Thursday, 18 June 2020
Treasury Laws Amendment (Your Superannuation, Your Choice) Bill 2019; In Committee
I'm very pleased to have an opportunity to come down and participate in this committee stage of the debate, because I wasn't actually able to participate in the second reading stage of the debate. I have a number of thoughts I'd like to share with the chamber on this very important bill and perhaps a question or two that I'll ask the minister, given the opportunity.
One of the things that struck me about the second reading debate was the different philosophical approaches to the concept of choice. We had, on this side of the chamber, government senators, who I think correctly understand choice, which is that choice is something that individuals exercise themselves. They are informed by a range of sources of advice and information, they consider that carefully and then they exercise their choice to be a member of a super fund or a member of a different super fund, to shift from one super fund to the other.

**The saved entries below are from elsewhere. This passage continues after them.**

Calculated properties

| compound | symmetry | case | method | result |
|---|---|---|---|---|
| trigonal Ge3Si2Sn | P3m1 | Mg_Sn (site 1 of 2), 1 of 8 replaced | DFT (r2SCAN) | lattice parameter a 4.007 Å; cell parameter along the c axis 20.30 Å; mean distance between the dopant and its 4 nearest neighbours 2.538 Å; change in cell volume per atom -0.745 % |
| monoclinic MoSTe | Cm | 2D form, thickness 1 layer | HSE06@PBE | theoretical smallest valence-to-conduction band gap at the same k-point 1.770 eV |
With DD-PBE0 on HSE06 geometries, we obtain for Hf at the In position complexed with a Ga monovacancy (Hf_In–V_Ga) in ZnGaInO4 (space group P2/m) (Ga and Zn ordered in rows, charge -1, spin 1/2, on the In site with 6 O at a mean 2.19 Å, about C1 symmetry, nucleus: Zn with 4 O at 1.95 to 2.00 Å, 1.96 Å from the atom with the most spin, the higher in isotropic coupling's size of 2 such) (remark: the isotropic part lacks core polarization) a ⁶⁷Zn isotropic hyperfine interaction A_iso of -17.9 MHz and an axial component (A∥ − A_iso)/2 of the ⁶⁷Zn hyperfine tensor of -1.90 MHz.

First-principles data

α-bismuth(III) oxide / r2SCAN+rVV10 / density 8.86 g/cm³ / cohesive energy 3.95 eV/atom [experiment: density 9.39 g/cm³ (α), cohesive energy 1735.6 kJ/mol (298.15 K, enthalpy of atomisation at 298 K)]
bismuth oxytelluride (Bi₂O₂Te) (I4/mmm, tetragonal), (116) surface / r2SCAN+rVV10 / surface energy 0.6 J/m²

DFT results

YB<sub>3</sub>O<sub>6</sub> (space group C2, no. 5); r²SCAN; ΔH<sub>f</sub>: -2.85 eV atom⁻¹
AlB2-type VB<sub>2</sub>, without spin polarization; r²SCAN; ΔH<sub>f</sub>: -0.77 eV atom⁻¹; vs measured: VB2 (P6/mmm): formation enthalpy = -48.7 kcal/mol (298 K)
Cs3Sn3SiCl13 (space group Pm); HSEsol; ΔH<sub>f</sub>: -1.48 eV atom⁻¹
CaBaP<sub>2</sub>Se<sub>6</sub> (space group P2<sub>1</sub>, no. 4); r²SCAN+rVV10; ΔH<sub>f</sub>: -1.13 eV atom⁻¹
HfZr2Ag in P4/mmm, +1% biaxial strain in the (110) plane by AM05 → density of states within about 0.2 eV of the Fermi level 0.840 states/eV per atom, mean Fermi velocity 2.695 10⁵ m/s
Al3Cu2Ni2 in I4mm, (001) plane strained biaxially by +2.4%, remaining dimensions unchanged by TM → density of states within about 0.2 eV of the Fermi level 0.355 states/eV per atom
HfO8Zr3 in P1 by PBE0@PBE → theoretical smallest direct gap 6.852 eV
Mn3N in P-6m2 by GGA-PBEsol → lattice constant a 2.556 Å, lattice constant c 6.328 Å, density 8.294 g/cm³, mean distance to the nearest neighbour 2.053 Å
CdMg4S6Zn in C2 by HSE → theoretical band gap 2.4 eV
Ge2In2Te7 in C2/m by MACE-MPA-0 (machine-learned potential) → bulk modulus 20 GPa
In4Se4Sn in Pa-3 by GGA-PBEsol → volume 29 Å³ per atom
Ag4Al5Ni in P3m1, (0001) in-plane biaxial strain of -3% by v2-sregTM → theoretical band gap 0.0 eV
AgNi7 in Fm-3m by GGA-PBEsol → energy of formation 0.1 eV per atom
Pt3Pd4 in R3 by r²SCAN → density of states within about 0.2 eV of the Fermi level 1.833 states/eV per atom, shear modulus (Hill average) 50.67 GPa, Young's modulus (Hill average) 141.3 GPa, elastic constant C11 297.6 GPa, elastic constant C12 189.6 GPa, elastic constant C13 178.0 GPa
CdGaInO4 in R3m, in the InGaZnO4 lattice by optB88-vdW → theoretical band gap 0.9 eV
B2 MoW, (001) in-plane biaxial strain of +2% by optB88-vdW → density of states within about 0.2 eV of the Fermi level 0.541 states/eV per atom, mean Fermi velocity 6.073 10⁵ m/s, energy relative to the unstrained cell 20.70 meV/atom, mean in-plane stress, positive in tension 10.24 GPa
AlV2W in P4_2/mmc by PET-OMat-S (machine-learned potential) → lowest optical phonon at the zone centre (negative if imaginary) 113.0 cm⁻¹
brookite O2Ti, (001) in-plane biaxial strain of +1.5% by GGA-PBEsol → hole mass (harmonic mean over directions) 1.533 m_e, energy relative to the unstrained cell 4.283 meV/atom, mean in-plane stress, positive in tension 4.597 GPa [expt.: unstrained O2Ti (anatase, I41/amd): hole mass = 0.8 m_e]
Ti4N2O5 in I4cm by r²SCAN → hole mass (harmonic mean over directions) 0.780 m_e
C3S8 in P-1, at 3 GPa by HSE06+D3(BJ) → theoretical smallest direct gap 2.387 eV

On the other side of the chamber, we had Labor senators making some very interesting contributions on the question of choice. Labor senators, in fact, although they pretend to believe in choice, don't really believe in choice. They say they believe in choice. I think I heard Senator McAllister summing up for Labor senators at one point saying, 'As we have made clear in this debate, we believe in choice.' I'm not sure it was that clear in the debate that Labor senators believe in choice, because most of their contributions were about how workers really weren't best placed to make choices about their own financial future, they weren't best placed to decide for themselves how their retirement funds should be spent or where they should be placed and needed guidance and assistance in making the choice, and a concept of collective choice had to be exercised on their behalf, because they couldn't make informed choices themselves.
Of course, collective choice is not choice at all, if you dissent from the collective decision. If you are an individual worker and you want to place your retirement funds in a different super fund because you made the judgement it's in your best interest but the collective choice has been made on your behalf that you should not be allowed to do that, where is your choice? You don't get to exercise choice at all. That really comes down to the heart of this bill.
We on this side trust individuals to make decisions in their own best interest, appropriately advised, considering their retirement income, and those opposite don't trust them. Those opposite want to coerce them to do things they would not choose themselves and they want to pretend this is somehow collective choice. It's a very unusual approach to the idea of choice. So Minister, considering this issue of collective choice or individual choice, have there been any examples of workers who have tried to or have wished to exercise their own individual choice that's differed from the collective choice that was going to be imposed upon them? Have they been able to exercise that? If they haven't been able to, is there any way in which this bill might assist them to exercise that?